Between 1814 and 1815 Napoleon Bonaparte escaped Elba while representatives of Britain, Russia, Austria, and Prussia met as the Congress of Vienna to reestablish political order in Europe. Napoleon Bonaparte was later defeated at Waterloo, but he the man that resulted in the Congress of Vienna. This meeting was to agree over what to do with France and its inflated territories. The outcomes of this were that the French monarchy was reestablished, and France’s 1792 borders were recognized.
The Congress restored the French monarch. Since the French Revolution and Napoleon’s imperial ambitions had threatened the survival of Europe’s old order, the Congress of Vienna agreed that by reestablishing the French monarch, it would provide a strong and stable France, which was the best guarantee of future peace. Ideals that were put forth by French revolutionaries and the rights established under France’s short-lived republic was ignored.
Furthermore, France’s borders were cut back to their pre-Napoleonic dimensions. It was agreed on that France was not punished militarily or economically. Prince Klemens von Metternich, Austrian’s foreign minister, sought to offset French strength with a balance of power leading to territorial gains by most of the continental European powers. In addition, Austria, Russia and Prussia formed the “Holy Alliance” to actively confront the revolutionary and nationalist energies that the French Revolution had unleashed. The Alliance repressed republican and nationalist ideas in universities and the press; they defeated liberal revolutions in Spain and Italy. They also attempted to meet the potential challenge posed by subversive ideas. In the end, the Congress rearranged some of the European boundaries and created new kingdoms in Poland, Spain, Holland, and many Italian states.

Exercise requirements:
a - Using the text on the Congress of Vienna, explain in one to three sentences why the Congress agreed to reestablish the French monarch.
b - Please check each statement against the text on the Congress of Vienna, answering yes if it agrees and no if it does not, and quote the deciding words exactly.
(i) It was agreed that France would be punished economically.
(ii) The Holy Alliance defeated liberal revolutions in Spain and Italy.
(iii) France's borders were cut back to the dimensions they had before Napoleon.
c - Give short answers to the following from the text on the Congress of Vienna, marking them (i), (ii) and (iii).
(i) Which four powers had representatives who met as the Congress of Vienna?
(ii) Which foreign minister sought to offset French strength with a balance of power?
(iii) Which three powers formed the "Holy Alliance"?

Recorded information:

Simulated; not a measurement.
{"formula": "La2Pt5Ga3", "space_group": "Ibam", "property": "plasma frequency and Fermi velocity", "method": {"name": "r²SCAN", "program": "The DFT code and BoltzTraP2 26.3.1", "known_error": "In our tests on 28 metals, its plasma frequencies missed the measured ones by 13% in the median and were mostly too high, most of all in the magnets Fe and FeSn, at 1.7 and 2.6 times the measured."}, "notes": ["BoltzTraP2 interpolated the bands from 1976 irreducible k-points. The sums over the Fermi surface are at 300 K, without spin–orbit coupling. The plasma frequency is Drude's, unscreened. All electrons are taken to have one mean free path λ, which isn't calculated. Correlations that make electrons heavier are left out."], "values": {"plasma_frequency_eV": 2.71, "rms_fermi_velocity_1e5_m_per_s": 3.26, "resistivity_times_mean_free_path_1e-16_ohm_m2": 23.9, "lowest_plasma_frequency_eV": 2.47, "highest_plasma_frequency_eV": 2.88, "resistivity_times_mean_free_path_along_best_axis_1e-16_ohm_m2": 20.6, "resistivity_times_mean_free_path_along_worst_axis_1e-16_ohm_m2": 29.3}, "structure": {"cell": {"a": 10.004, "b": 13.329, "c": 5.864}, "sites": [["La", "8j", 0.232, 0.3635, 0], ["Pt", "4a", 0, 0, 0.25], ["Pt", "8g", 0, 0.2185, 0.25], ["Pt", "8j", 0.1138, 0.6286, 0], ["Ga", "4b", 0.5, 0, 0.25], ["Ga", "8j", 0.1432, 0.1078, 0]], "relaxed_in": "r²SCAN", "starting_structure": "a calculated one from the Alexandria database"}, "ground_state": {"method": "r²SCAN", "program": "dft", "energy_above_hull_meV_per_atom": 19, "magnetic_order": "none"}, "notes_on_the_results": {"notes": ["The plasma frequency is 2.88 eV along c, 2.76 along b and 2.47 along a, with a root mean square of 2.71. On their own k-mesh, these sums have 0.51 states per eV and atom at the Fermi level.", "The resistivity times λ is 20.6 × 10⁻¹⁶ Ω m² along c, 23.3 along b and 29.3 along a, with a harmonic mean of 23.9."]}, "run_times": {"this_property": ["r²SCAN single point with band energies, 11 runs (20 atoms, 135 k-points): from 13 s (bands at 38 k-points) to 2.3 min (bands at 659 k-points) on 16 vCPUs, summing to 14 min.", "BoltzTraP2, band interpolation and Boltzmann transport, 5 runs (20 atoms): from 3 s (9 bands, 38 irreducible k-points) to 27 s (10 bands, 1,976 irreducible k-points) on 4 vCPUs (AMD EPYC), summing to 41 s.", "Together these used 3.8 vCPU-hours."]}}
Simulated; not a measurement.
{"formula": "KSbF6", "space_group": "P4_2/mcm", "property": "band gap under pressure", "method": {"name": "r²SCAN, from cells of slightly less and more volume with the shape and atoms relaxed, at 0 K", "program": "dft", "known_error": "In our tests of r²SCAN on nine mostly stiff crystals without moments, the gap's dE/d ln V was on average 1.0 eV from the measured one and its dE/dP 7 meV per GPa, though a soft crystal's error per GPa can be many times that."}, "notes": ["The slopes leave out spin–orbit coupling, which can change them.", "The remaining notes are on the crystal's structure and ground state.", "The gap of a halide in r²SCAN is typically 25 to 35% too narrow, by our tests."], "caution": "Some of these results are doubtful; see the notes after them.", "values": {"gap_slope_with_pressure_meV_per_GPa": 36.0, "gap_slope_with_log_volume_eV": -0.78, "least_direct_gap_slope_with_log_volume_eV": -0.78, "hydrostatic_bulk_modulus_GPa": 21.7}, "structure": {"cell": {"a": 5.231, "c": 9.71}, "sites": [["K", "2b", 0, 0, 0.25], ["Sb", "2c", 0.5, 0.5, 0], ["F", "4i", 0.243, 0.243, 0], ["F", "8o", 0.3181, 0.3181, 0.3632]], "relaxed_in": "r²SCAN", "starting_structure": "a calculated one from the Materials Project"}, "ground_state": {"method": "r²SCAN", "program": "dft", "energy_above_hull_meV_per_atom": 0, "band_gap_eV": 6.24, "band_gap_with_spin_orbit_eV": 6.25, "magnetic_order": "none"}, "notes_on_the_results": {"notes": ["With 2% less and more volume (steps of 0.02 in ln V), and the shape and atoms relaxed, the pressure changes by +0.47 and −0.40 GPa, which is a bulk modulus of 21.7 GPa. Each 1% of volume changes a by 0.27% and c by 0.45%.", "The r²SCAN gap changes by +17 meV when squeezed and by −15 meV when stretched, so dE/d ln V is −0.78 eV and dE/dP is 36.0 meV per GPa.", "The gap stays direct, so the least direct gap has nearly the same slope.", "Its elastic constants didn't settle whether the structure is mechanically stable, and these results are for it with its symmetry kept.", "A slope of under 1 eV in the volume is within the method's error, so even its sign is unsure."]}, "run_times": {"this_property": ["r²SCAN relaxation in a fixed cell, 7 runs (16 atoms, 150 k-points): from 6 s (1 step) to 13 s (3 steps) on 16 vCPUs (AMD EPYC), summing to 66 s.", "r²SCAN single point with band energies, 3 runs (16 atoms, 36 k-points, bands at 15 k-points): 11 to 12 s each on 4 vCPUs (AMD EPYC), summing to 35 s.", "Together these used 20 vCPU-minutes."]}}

Answers by task:
a - The French Revolution and Napoleon's imperial ambitions had threatened the survival of Europe's old order. The Congress agreed that reestablishing the monarch would provide a strong and stable France, which was the best guarantee of future peace.

b -
(i) No: "France was not punished militarily or economically"
(ii) Yes: "they defeated liberal revolutions in Spain and Italy"
(iii) Yes: "France’s borders were cut back to their pre-Napoleonic dimensions"

c -
(i) Britain, Russia, Austria, and Prussia
(ii) Prince Klemens von Metternich
(iii) Austria, Russia and Prussia